Hi,
I have a set of 1000 text files with names in_s1.txt
, in_s2.txt
and so. Each file contains millions of rows and each row has 7 columns like:
ccc245 1 4 5 5 3 -12.3
For me the most important is the values from the first and seventh columns; the pairs ccc245 , -12.3
What I need to do is to find between all the in_sXXXX.txt
files, the 10 cases with the lowest values of the seventh column value, and I also need to get where each value is located, in which file. I need something like:
FILE 1st_col 7th_col
in_s540.txt ccc3456 -9000.5
in_s520.txt ccc488 -723.4
in_s12.txt ccc34 -123.5
in_s344.txt ccc56 -45.6
I was thinking about using python and bash for this purpose but at the moment I did not find a practical approach.

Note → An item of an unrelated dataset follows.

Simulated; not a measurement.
{"formula": "Sr8Ir2In", "space_group": "C2/m", "property": "electric field gradients and quadrupole couplings", "method": {"name": "r²SCAN", "program": "our DFT code", "known_error": "In our tests on 74 crystals, none a known magnet or with a U, 83 quadrupole couplings lay typically 10% from the measured ones, but small ones can be far off, and in four salts with nearly degenerate d orbitals Fe's Mössbauer splittings were mostly 1.6 to 3 times too large."}, "notes": ["The gradients are for atoms at rest. Vzz is the tensor's principal value of largest size. A coupling is the size of eQVzz/h, for the isotope's tabulated quadrupole moment Q (Stone, IAEA, INDC(NDS)-0833, 2021). A site's number counts its element's sites in the structure's order. The gradients are calculated with harder PAW data than usual, which can change the gradients at elements other than Ir by about a tenth.", "Spin–orbit coupling is left out, which can move the gradients at and beside Ir and In. In our tests it moved some heavy elements' by next to nothing, and Bi's in Bi₂Se₃ by over half.", "The gradient at Ir is less sure than the known error says. In our repeats of gradients over 0.3 × 10²¹ V/m² that passed our other checks, our DFT code's and VASP's sizes differed by over a quarter at 17 of 48 sites of Ni and 12 of 44 of Ir, against 4% of all others.", "The gradients are those of the magnetic state, whose order, uneven filling of the orbitals or slight distortion can give a site a gradient or an asymmetry that the structure's symmetry forbids. Where it makes a site's atoms differ, the largest is given. An NQR line leaves out the hyperfine field of that order, which would split it."], "caution": "Some of these results are doubtful; see the notes after them.", "values": {"sites": {"Sr1": {"Vzz_1e21_V_per_m2": -5.63, "asymmetry": 0.79, "isotope": "87Sr", "quadrupole_coupling_size_MHz": 41.5, "highest_NQR_line_MHz": 6.56}, "Sr2": {"Vzz_1e21_V_per_m2": 6.45, "asymmetry": 0.11, "isotope": "87Sr", "quadrupole_coupling_size_MHz": 47.6, "highest_NQR_line_MHz": 7.92}, "Sr3": {"Vzz_1e21_V_per_m2": 3.56, "asymmetry": 0.6, "isotope": "87Sr", "quadrupole_coupling_size_MHz": 26.2, "highest_NQR_line_MHz": 4.24}, "In": {"Vzz_1e21_V_per_m2": -4.08, "asymmetry": 0.09, "isotope": "115In", "quadrupole_coupling_size_MHz": 76.2, "highest_NQR_line_MHz": 12.7}}}, "structure": {"cell": {"a": 9.65, "b": 14.065, "c": 6.038, "beta": 102.47}, "sites": [["Sr", "4g", 0, 0.2483, 0], ["Sr", "4i", 0.3818, 0, 0.2148], ["Sr", "8j", 0.1925, 0.1366, 0.5792], ["Ir", "4h", 0, 0.3152, 0.5], ["In", "2a", 0, 0, 0]], "relaxed_in": "r²SCAN", "starting_structure": "a calculated one from the Alexandria database"}, "ground_state": {"method": "r²SCAN", "program": "our DFT code", "energy_above_hull_meV_per_atom": 84, "magnetic_order": "ferromagnetic", "kind_of_order_is_decided_in_this_method": false}, "notes_on_the_results": {"notes": ["By Löwdin's projections, Ir's d orbitals hold 8.34 electrons, and dxy + dx²−y² − (dxz + dyz)/2 − dz² is −0.01, with z along the axis of Vzz. These counts move charge from anions to cations, so they compare only between sites with like neighbours, and to about 0.03 electron. A positive imbalance makes Vzz more positive, but uneven p orbitals, which aren't counted, often outweigh it.", "At Sr1, Sr2, Sr3 and In, a coarser mesh of k-points may change the gradient by up to a quarter, or by 0.04 × 10²¹ V/m² where it is small.", "The remaining notes are on the crystal's structure and ground state.", "The magnetic order is undecided, since no order with opposed spins was tried. DFT often gives a metal weak moments that the real one lacks, so this one's may not be real."]}, "run_times": {"this_property": ["Our DFT code, r²SCAN single point with electric field gradients, 2 runs (11 atoms, spin-polarised, 800 eV cutoff): 3.0 min (240 k-points) and 5.6 min (540 k-points) on 16 vCPUs (AMD EPYC).", "Our DFT code, r²SCAN single point (11 atoms, 240 k-points, spin-polarised): 1.8 min on 16 vCPUs (AMD EPYC).", "Together these used 2.8 vCPU-hours."]}}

All what I know to do is:
- concatenate all
in_
files inIN.TXT
- search the lowest values there using:
for i in IN.TXT ; do sort -k6n $i | head -n 10; done
- given the 1st_col and 7th_col values of the top ten list, use them to filter the in_s files, using
grep -n VALUE in_s*
, so I get for each value the name of the file
It works but it is a bit tedious. I wonder about a faster approach only using bash or python or both. Or another better language for this.
Thanks